Determination of the thermal stability and isothermal bulk modulus of the ZrO2 polymorphs at room temperature by molecular dynamics with a semi-empirical quantum-chemical model

We evaluated the thermal stability and isothermal bulk modulus of the cubic (c), tetragonal (t), and monoclinic (m) ZrO2 polymorphs at room temperature by molecular dynamics with a semi-empirical quantum-chemical model. The procedure used was based on the semi-empirical calculation of the lattice energy of the different polymorphs as a function of the lattice volume, followed by fitting the Murnaghan equation of state to these lattice energy–volume curves. This yields directly the equilibrium lattice energy (E0), the equilibrium lattice volume (V0), and the bulk modulus (B0). The monoclinic form (E0m=−119.41 eV/ZrO2) was found to be more stable than the tetragonal form (E0t=−119.29 eV/ZrO2), which in turn was more stable than the cubic form (E0c=−119.21 eV/ZrO2). We thence deduced the existence of the cubic–monoclinic and tetragonal–monoclinic phase transformations, and calculated the volume changes associated with these phase transformations (∼3.9–4.5%) from V0c, V0t, and V0m.

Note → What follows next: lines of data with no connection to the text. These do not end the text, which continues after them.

Estimates, from a fitted model

Columns: ML-estimated bandgap [electron-volts]; ML-estimated melting point [K]
Cd0.54Zn0.46Se is 2.06, 1456
P63/mmc F2 is 6.33, 76.5
Rb2BeGeO4 is 5.41, 1561
AgBiP2S5.9Se0.1 is 1.65, 900
K2CdBr1.93Cl2.07 is 4.46, 776
SbCl is 1.53, 497
CaTaP0.2N0.8O2 is 2.03, 2014
NdDy0.03Er2.97S6 is 2.28, 1891
Tl6Zn(SeO5)2 is 3.03, 844
AlSBr is 4.55, 849
ZnS0.95Te0.05 is 3.39, 1819
MgGeAsP is 1.85, 1154
CuAl0.51Ga0.49Te2 is 1.57, 1158
Ba4Sb3Se8Cl is 1.48, 1189
Si0.3Ge0.7O2 is 5.87, 1394
AgSb(PS3)2 is 1.99, 801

ML estimates for materials that may not exist (not calculations)

When TaOsNi (Amm2) is calculated with ML-r²SCAN, the solar absorptance αs (opaque) is 39 %.

When La₃BSe₄ (Cmmm) is calculated with ML-r2SCAN+rVV10, the volume-specific absorption cross-section σ_abs/V of a small sphere in H₂O (400–700 nm) is 11 μm²/μm³.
At the ML-r²SCAN level, ZnGa₃ (R3̄m) shows a plasmonic quality −ε1/ε2 at 633 nm of 1.8.
At the ML-r²SCAN level, CaBaPd₅As₂ (P4/mmm) shows a plasmonic quality −ε1/ε2 at 633 nm of 0.1.
According to ML-r²SCAN, ScNi₃ (R3̄m) has a plasmonic quality −ε1/ε2 at 633 nm of 0.3.
At the ML-r²SCAN level, Sc₂Mn₃Zn (R3) shows a plasmonic quality −ε1/ε2 at 633 nm of 0.2.
According to ML-r²SCAN, Zn₆HgIn₅ (Immm) has a plasmonic quality −ε1/ε2 at 633 nm of 1.6.
According to ML-r²SCAN, Rh₃NiZn₄ (Pmmm) has a plasmonic quality −ε1/ε2 at 633 nm of 0.1.
At the ML-r²SCAN level, Y4ScGa5 (R-3) shows a plasmonic quality −ε1/ε2 at 633 nm of 0.1.
At the ML-r²SCAN level, Ti₃ZnCo₂RhAu (R3) shows a plasmonic quality −ε1/ε2 at 633 nm of 0.0.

Also, we found that the bulk moduli of the ZrO2 polymorphs are close to 200 GPa, and are in the sequence B0t>B0c>B0m. All these results were in clear agreement with the literature data, obtained by complex ab initio molecular dynamics and/or sophisticated experimental techniques. This suggests that applications of molecular dynamics with semi-empirical quantum-chemical models may have an important role to play in the theoretical design of ceramic materials.